## Apply what you read
• A. According to the text on AU troops in Somalia, how many people were killed by the twin blasts in Kampala?
• B. List every city that is named in the text on AU troops in Somalia.

Some 6,000 AU troops from Uganda and Burundi are propping up the weak
Western-backed government, which the insurgent group al-Shabaab and allied
groups have penned in to a few enclaves in Mogadishu.
The AU's Deputy Special Representative for Somalia, Wafula Wamunyinyi, told
journalists in the Kenyan capital Nairobi that an extra 2,000 troops
recently pledged by East African grouping IGAD were expected to drive back
the insurgents.
"With the new troops we are hoping that we are going to expand further and
move them out of Mogadishu," said Wamunyinyi. "We may not move them
completely out of Mogadishu, but we think we are going to make major strides
with the 2,000 (extra troops)."
Wamunyinyi said that additional troops from Uganda had already been
deployed, and that Guinea and Burundi were expected to send more soldiers.
However, he refused to give a timescale for when the full mandated 8,000
troops would be on the ground.
Al-Shabaab, which claims links to the al-Qaeda network, recently carried out
its first attack outside Somali soil, targeting the Ugandan capital Kampala
with twin blasts that killed 76.
The insurgents said they carried out the bombing because AU troops were
shelling civilians - a charge often leveled at the peacekeepers, who are
accused of returning fire at insurgent positions in heavily populated areas.

## Data extract
Calculated properties

Q: What does r2SCAN give for ZnPdSrGe₂ (100) (I-4m2) (6.4 Å thin film)?
A: The work function Φ is 3.83 eV.

Q: What does PBEsol give for Li substituting for Co in PtCoO2 (R-3m) (1 in 7)?
A: The density of states within about 0.4 eV of the Fermi energy is 0.576 states/eV per atom.

Q: What does r2SCAN give for LiCs₂Sb (010) (Cmcm) (17.5 Å thin film)?
A: The calculated VBM–CBM gap is 0.59 eV.

Task: estimate the r2SCAN result for the (110) surface of Mn2Fe3Pd3Ni2 (P4mm) (5.7 Å film) (remark: not the ground state).
Answer: density of states within about 0.2 eV of the Fermi energy 0.521 states/eV per atom and largest on-site spin moment 4.469 μ_B

Task: estimate the LDA result for a neutral Ga vacancy in Ga₂ZnAgSc₄ (R-3m) (32 atoms per supercell).
Answer: density of states within about 0.4 eV of the Fermi energy 0.888 states/eV per atom

Q: What does r2SCAN give for GaVHf (100) (P4/nmm) (7.4 Å thin film)?
A: The surface energy σ is 2.39 J m⁻².

Q: What does PET-OMat-S (machine-learned potential) give for a neutral S vacancy (site 1 of 6) in Zn₅Cd₂S₆Se (R3m) (supercell size: 42 atoms, reference: pure elements)?
A: The formation energy is 3.64 eV.

Q: What does MACE-MPA-0 (machine-learned potential) give for Cr5Co (Cmmm)?
A: The bulk modulus B is 171 GPa.

Q: What does r2SCAN+rVV10 give for a Pt dopant on a Ni site (site 2 of 3) in Ni₉Hf₂Ca (C2/m) (substitution level 1/27)?
A: The density of states within about 0.4 eV of the Fermi energy is 0.856 states/eV per atom, the degree of spin polarisation around E_F is -25.90 % and the largest on-site spin moment is 0.328 μ_B.

Task: estimate the r2SCAN+rVV10 result for Li substituting for Mg (site 2 of 2) in Mg2ZnSn5O8 (Pmm2) (1 in 4).
Answer: substitutional energy 1.02 eV

Task: estimate the PBEsol0 result for Cd₄SeSTe₂ (Pm) (remark: doubtful: it includes the strain energy of another functional's geometry).
Answer: E_mix (ref. Cd₂SeTe and Cd₂STe, both R3m) 0.137 meV/atom

Task: estimate the PET-OMAD-S (machine-learned potential) result for Pb₈Sc₅Zr₃ (Cm).
Answer: formation enthalpy -0.30 eV atom⁻¹

Task: estimate the r2SCAN+rVV10 result for Ag substituting for Pb in PbCdZn2Se4 (I-4) (1 in 4) (remark: doubtful: the moment doesn't fit the electron count, so bands are partly filled on this k-mesh).
Answer: net magnetic moment of the simulation cell (spin only) 0.764 μ_B and largest on-site spin moment 0.072 μ_B

Task: estimate the r2SCAN+D3(BJ) result for an atomically thin sheet of Zr₂S₃Se (C2/m) (number of layers: 1).
Answer: cleavage energy 0.31 J m⁻²

Q: What does PBEsol give for a Cd dopant on an Al site (5-fold site) in Al₄Ba (I4/mmm) (-1.5% biaxial strain in the (001) plane, 1/20 doping)?
A: The cell parameter a is 4.442 Å, the unit-cell parameter c is 11.47 Å, the ⟨d⟩ from the doped site to its 5 NNs is 2.734 Å and the lattice volume change on a per-atom basis is 0.915 %.

Task: estimate the MACE-MPA-0 (machine-learned potential) result for GdBaO₃ (10-10) (R-3c) (7.1 Å thin film).
Answer: surface energy σ 0.98 J m⁻²

Task: estimate the HSEsol result for Al₅Si (P31m).
Answer: density of states within about 0.4 eV of the Fermi energy 0.377 states/eV per atom

Q: What does r2SCAN give for a Ga dopant on an As site in Co₄HfAs₂ (P4₂/mnm) (substitution level 1/8)?
A: The density of states within about 0.4 eV of the Fermi energy is 0.608 states/eV per atom, the degree of spin polarisation around E_F is -37.34 %, the net magnetic moment of the simulation cell (spin only) is 22.67 μ_B and the largest on-site spin moment is 1.547 μ_B.

Task: estimate the PBEsol result for a Pt dopant on a Cd site in černýite (SnCdCu₂S₄) (substitution level 1/4) (remark: doubtful: the moment doesn't fit the electron count, so bands are partly filled on this k-mesh).
Answer: net magnetic moment of the simulation cell (spin only) 0.667 μ_B and largest on-site spin moment 0.159 μ_B

Task: estimate the PBEsol result for Ni₂SrSi₂ (101) (I4/mmm) (3.7 Å thin film).
Answer: surface energy σ 1.40 J m⁻²

Task: estimate the r2SCAN result for IrCuIn4 (Fmmm).
Answer: cell parameter a 9.342 Å, lattice parameter b 9.342 Å and unit-cell parameter c 11.02 Å

Q: What does r2SCAN give for PdCo₈ (I4/mmm)?
A: The density of states within about 0.4 eV of the Fermi energy is 0.781 states/eV per atom, the degree of spin polarisation around E_F is -68.82 % and the largest on-site spin moment is 1.980 μ_B.

Task: estimate the r2SCAN result for Ni₃Sr₂ (10-10) (P-3m1) (10.5 Å thin film).
Answer: mean nearest-neighbor separation 2.503 Å, film thickness (nucleus to nucleus) 9.221 Å and minimum interatomic distance 2.333 Å

Task: estimate the PBEsol+DMFT result for a Nb dopant on a Mg site in NaCl-type MgSe (substitution level 1/16).
Answer: largest long-lived d-shell local moment in the paramagnetic state 2.806 μ_B and largest instantaneous d-shell magnetic moment 2.981 μ_B

Q: What does HISS give for Pd₃Co₅ (11-20) (P3m1) (6.5 Å thin film) (remark: doubtful: the run may have ended in a false, metastable or unconverged electronic or spin state)?
A: The total magnetic moment per atom is 1.38 μB/atom.

Q: What does HSE06 give for Zn₅S₂SeTe₂ (010) (Cm) (4.0 Å thin film)?
A: The calculated VBM–CBM gap is 3.56 eV.

Task: estimate the optB88-vdW result for Mo₂TaC (11-20) (P6₃/mmc) (7.5 Å thin film) (remark: doubtful: it includes the strain energy of another functional's geometry).
Answer: surface energy σ 2.83 J m⁻²

Task: estimate the HSE12s result for NiCaSi₃ (I4mm).
Answer: calculated VBM–CBM gap 0.00 eV

Q: What does r2SCAN give for an In dopant on a Fe site (15-fold site) in xifengite (Fe₅Si₃) (substitution level 1/20)?
A: The cell parameter a is 6.750 Å, the unit-cell parameter c is 4.675 Å, the ⟨d⟩ from the doped site to its 15 NNs is 2.800 Å and the lattice volume change on a per-atom basis is 1.979 %.

Q: What does LDA give for a neutral Ge vacancy in Ag3GeS4 (Pmn21) (32-atom cell)?
A: The density of states within about 0.4 eV of the Fermi energy is 0.459 states/eV per atom.

Task: estimate the PBEsol+U result for a P dopant on a Ni site in NiBaO₃ (P6₃mc) (25% P doping).
Answer: net magnetic moment of the simulation cell (spin only) 1.001 μ_B and largest on-site spin moment 1.242 μ_B

Task: estimate the HSE06 result for a Cu dopant on an Ag site (4-fold site) in Ag₅CaF₈ (I-4) (substitution level 1/10) (remark: doubtful: the cells may be in different spin or electronic states, so their differences needn't come from the stated change).
Answer: substitutional energy -3.08 eV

## Answers for this exercise
• A. The twin blasts killed 76 people.

• B. The cities named are Mogadishu, Nairobi and Kampala.